Merge tag 'perf-tools-for-v5.10-2020-10-15' of git://git.kernel.org/pub/scm/linux/kernel/git/acme/linux

Pull perf tools updates from Arnaldo Carvalho de Melo:

 - cgroup improvements for 'perf stat', allowing for compact
   specification of events and cgroups in the command line.

 - Support per thread topdown metrics in 'perf stat'.

 - Support sample-read topdown metric group in 'perf record'

 - Show start of latency in addition to its start in 'perf sched
   latency'.

 - Add min, max to 'perf script' futex-contention output, in addition to
   avg.

 - Allow usage of 'perf_event_attr->exclusive' attribute via the new
   ':e' event modifier.

 - Add 'snapshot' command to 'perf record --control', using it with
   Intel PT.

 - Support FIFO file names as alternative options to 'perf record
   --control'.

 - Introduce branch history "streams", to compare 'perf record' runs
   with 'perf diff' based on branch records and report hot streams.

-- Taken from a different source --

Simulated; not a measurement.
{"formula": "Ti3Nb3Ge4", "space_group": "Amm2", "property": "electric field gradients and quadrupole couplings", "method": {"name": "r²SCAN", "program": "dft", "known_error": "In our tests on 74 crystals, 83 quadrupole couplings of various elements lay typically 10% from the measured ones, and within 25% four times in five, though small ones can be far off."}, "notes": ["The gradients are for atoms at rest. Vzz is the tensor's principal value of largest size. A coupling is the size of eQVzz/h, for the isotope's tabulated quadrupole moment Q (Stone, IAEA, INDC(NDS)-0833, 2021). A site's number counts its element's sites in the structure's order."], "caution": "Some of these results are doubtful; see the notes after them.", "structure": {"cell": {"a": 3.511, "b": 9.609, "c": 9.666}, "sites": [["Ti", "2a", 0, 0, 0], ["Ti", "4d", 0, 0.1701, 0.3301], ["Nb", "2a", 0, 0, 0.6593], ["Nb", "4e", 0.5, 0.2493, 0.581], ["Ge", "2b", 0.5, 0, 0.1978], ["Ge", "2b", 0.5, 0, 0.4567], ["Ge", "4e", 0.5, 0.1325, 0.8333]], "relaxed_in": "r²SCAN", "starting_structure": "a guess, made by putting other elements into another crystal's structure, and relaxing or resizing it with learned potentials"}, "values": {"sites": {"Ti1": {"Vzz_1e21_V_per_m2": -1.84, "asymmetry": 0.08, "isotope": "49Ti", "quadrupole_coupling_size_MHz": 11.0, "highest_NQR_line_MHz": 2.36}, "Ti2": {"Vzz_1e21_V_per_m2": -1.58, "asymmetry": 0.36, "isotope": "49Ti", "quadrupole_coupling_size_MHz": 9.45, "highest_NQR_line_MHz": 2.0}, "Nb1": {"Vzz_1e21_V_per_m2": -4.97, "asymmetry": 0.38, "Vzz_axis": "along b", "isotope": "93Nb", "quadrupole_coupling_size_MHz": 38.5, "highest_NQR_line_MHz": 6.34}, "Nb2": {"Vzz_1e21_V_per_m2": -1.8, "asymmetry": 0.42, "Vzz_axis": "along a", "isotope": "93Nb", "quadrupole_coupling_size_MHz": 13.9, "highest_NQR_line_MHz": 2.29}, "Ge1": {"Vzz_1e21_V_per_m2": -6.84, "asymmetry": 0.94, "isotope": "73Ge", "quadrupole_coupling_size_MHz": 32.4, "highest_NQR_line_MHz": 4.99}, "Ge2": {"Vzz_1e21_V_per_m2": 5.9, "asymmetry": 0.84, "isotope": "73Ge", "quadrupole_coupling_size_MHz": 27.9, "highest_NQR_line_MHz": 4.38}, "Ge3": {"Vzz_1e21_V_per_m2": -6.3, "asymmetry": 0.98, "isotope": "73Ge", "quadrupole_coupling_size_MHz": 29.8, "highest_NQR_line_MHz": 4.56}}}, "ground_state": {"method": "r²SCAN", "program": "dft", "energy_above_hull_meV_per_atom": 22, "magnetic_order": "none"}, "notes_on_the_results": {"notes": ["By Löwdin's projections, Nb1's d orbitals hold 4.41 electrons, and dxy + dx²−y² − (dxz + dyz)/2 − dz² is −0.10, with z along the axis of Vzz; Nb2's d orbitals hold 4.37 electrons, and dxy + dx²−y² − (dxz + dyz)/2 − dz² is −0.02, with z along the axis of Vzz. These counts move charge from anions to cations, so they compare only between sites with like neighbours, and to about 0.03 electron. A positive imbalance makes Vzz more positive, but uneven p orbitals, which aren't counted, often outweigh it.", "At Ti1, Ti2, Ge1, Ge2 and Ge3, a coarser mesh of k-points may change the gradient by up to a quarter, or by 0.04 × 10²¹ V/m² where it is small.", "Where the asymmetry is near 1, Vzz's sign and axis say little."]}, "run_times": {"this_property": ["r²SCAN single point with electric field gradients, 2 runs (10 atoms): 25 s (1,200 k-points) and 53 s (2,304 k-points) on 16 vCPUs (AMD EPYC).", "r²SCAN single point (10 atoms, 500 k-points): 66 s on 4 vCPUs (AMD EPYC).", "Together these used 25 vCPU-minutes."]}}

 - Support PE executable symbol tables using libbfd, to profile, for
   instance, wine binaries.

 - Add filter support for option 'perf ftrace -F/--funcs'.

 - Allow configuring the 'disassembler_style' 'perf annotate' knob via
   'perf config'

 - Update CascadelakeX and SkylakeX JSON vendor events files.

 - Add support for parsing perchip/percore JSON vendor events.

 - Add power9 hv_24x7 core level metric events.

 - Add L2 prefetch, ITLB instruction fetch hits JSON events for AMD
   zen1.

 - Enable Family 19h users by matching Zen2 AMD vendor events.

 - Use debuginfod in 'perf probe' when required debug files not found
   locally.

 - Display negative tid in non-sample events in 'perf script'.

 - Make GTK2 support opt-in

 - Add build test with GTK+

 - Add missing -lzstd to the fast path feature detection

 - Add scripts to auto generate 'mmap', 'mremap' string<->id tables for
   use in 'perf trace'.

 - Show python test script in verbose mode.

 - Fix uncore metric expressions

 - Msan uninitialized use fixes.

 - Use condition variables in 'perf bench numa'

 - Autodetect python3 binary in systems without python2.

 - Support md5 build ids in addition to sha1.

 - Add build id 'perf test' regression test.

 - Fix printable strings in python3 scripts.

 - Fix off by ones in 'perf trace' in arches using libaudit.

 - Fix JSON event code for events referencing std arch events.

 - Introduce 'perf test' shell script for Arm CoreSight testing.

 - Add rdtsc() for Arm64 for used in the PERF_RECORD_TIME_CONV metadata
   event and in 'perf test tsc'.

 - 'perf c2c' improvements: Add "RMT Load Hit" metric, "Total Stores",
   fixes and documentation update.

 - Fix usage of reloc_sym in 'perf probe' when using both kallsyms and
   debuginfo files.

 - Do not print 'Metric Groups:' unnecessarily in 'perf list'

 - Refcounting fixes in the event parsing code.

 - Add expand cgroup event 'perf test' entry.

 - Fix out of bounds CPU map access when handling armv8_pmu events in
   'perf stat'.

 - Add build-id injection 'perf bench' benchmark.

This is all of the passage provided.